National Labor Relations Board (NLRB) officials have ordered the company to reopen the stores and make workers whole for work missed and other costs incurred while the stores were closed. The complaint is expected to go before an administrative law judge next summer, per The New York Times.

The complaint says that Starbucks closed the stores in order to discourage or retaliate against union activity, per The Times. A large bulk of the closures came around July 2022. At least seven of the stores were already unionized. Workers have voted to unionize 370 Starbucks locations across the U.S. so far.

“This complaint is the latest confirmation of Starbucks’ determination to illegally oppose workers’ organizing,” Mari Cosgrove, Starbucks Workers United member and Starbucks worker in Seattle, said in a statement.

“It adds to the litany of complaints detailed in the company’s own report released this morning,” Cosgrove went on, referring to a report on labor relations released by the company on Wednesday. “If Starbucks is sincere in its overtures in recent days to forge a different relationship with its partners, this is exactly the kind of illegal behavior it needs to stop.”

The company responded to the complaint by saying that it regularly closes stores, and closed over 100 stores last year.

On the same day as the complaint, Starbucks released a report that was requested by shareholders that found that the company doesn’t have an “anti-union playbook,” rather chalking up the dozens of findings of federal labor law violations by the company to a lack of preparedness in response to the union campaign.

The report was prepared by Thomas Mackall, a former HR executive at food management company Sodexo, which has faced its own accusations of union busting and has also faced scrutiny in the past for profiting off of prisons, as Guardian labor reporter Michael Sainato pointed out. Mackall’s report was lightly critical of the company, saying that the anti-union campaign has still harmed workers and that the company must reframe its approach to the union.

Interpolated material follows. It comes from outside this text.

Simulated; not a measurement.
{"series": "Ions by the loss of X from ZrX2, in the gas", "what_changes": "the ligand X", "about": "These values are gathered from the members' own records, and the series may have further members that aren't given here. A pair of members is compared in the methods that have both. The methods disagree on it if two put it in opposite orders, each by more than any stated margin, and it's otherwise too close to tell if one is within that margin. Signs are counted likewise. A percentage is null where the mean size is within the margin. Agreement between methods doesn't show that they're right.", "quantities": [{"quantity": "the threshold at 0 K of dissociative attachment, with the electron on what is lost, in eV", "methods_and_checks": ["A threshold is the least energy that an electron has to bring for the parts at rest, with no barrier or resonance calculated, and a negative one means that the step gives out energy. Single points in PySCF, in a triple-zeta basis with diffuse functions (quadruple zeta for CCSD(T)), on ωB97X-D3(BJ) structures, with a shared spin–orbit shift and, unless the value is vertical, zero-point energy. A member may never have been made. Thresholds of attachment aren't checked against measurements."], "members": [{"member": "e⁻ + ZrCp2 → ZrCp + Cp⁻ (X = Cp)", "note": "The doublet of ZrCp lies too close to its quartet to be sure of its spin.", "ωB97M-V": 3.14, "PBE0-D3(BJ)": 2.99, "r²SCAN-D4": 2.92, "B2GP-PLYP-D3(BJ)": 3.27}, {"member": "e⁻ + Zr(MeCp)2 → Zr(MeCp) + MeCp⁻ (X = MeCp, methylcyclopentadienyl)", "note": "The methods disagree on the spin of Zr(MeCp): the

In a statement, Starbucks Workers United said that the report showed that their fight for the union is as important as it has ever been.

“Today’s report, commissioned by and paid for by Starbucks, acknowledges deep problems in the company’s response to workers’ organizing — including firings, retaliation, store closings and withholding of benefits from unionized workers. The report shows Starbucks has a long way to go to shift policy and deconstruct the massive anti-union apparatus that remains in place and is active today,” the union said.

The union went on to say that the company should stop dragging its feet on negotiating a contract with unionized stores if it wants to prove that it is friendly to its workers and the union.

“If the company’s efforts at dialogue over the last few days are sincere, we are ready to talk. Indeed, we have always been ready,” Starbucks Workers United said. “Actions will speak louder than words.”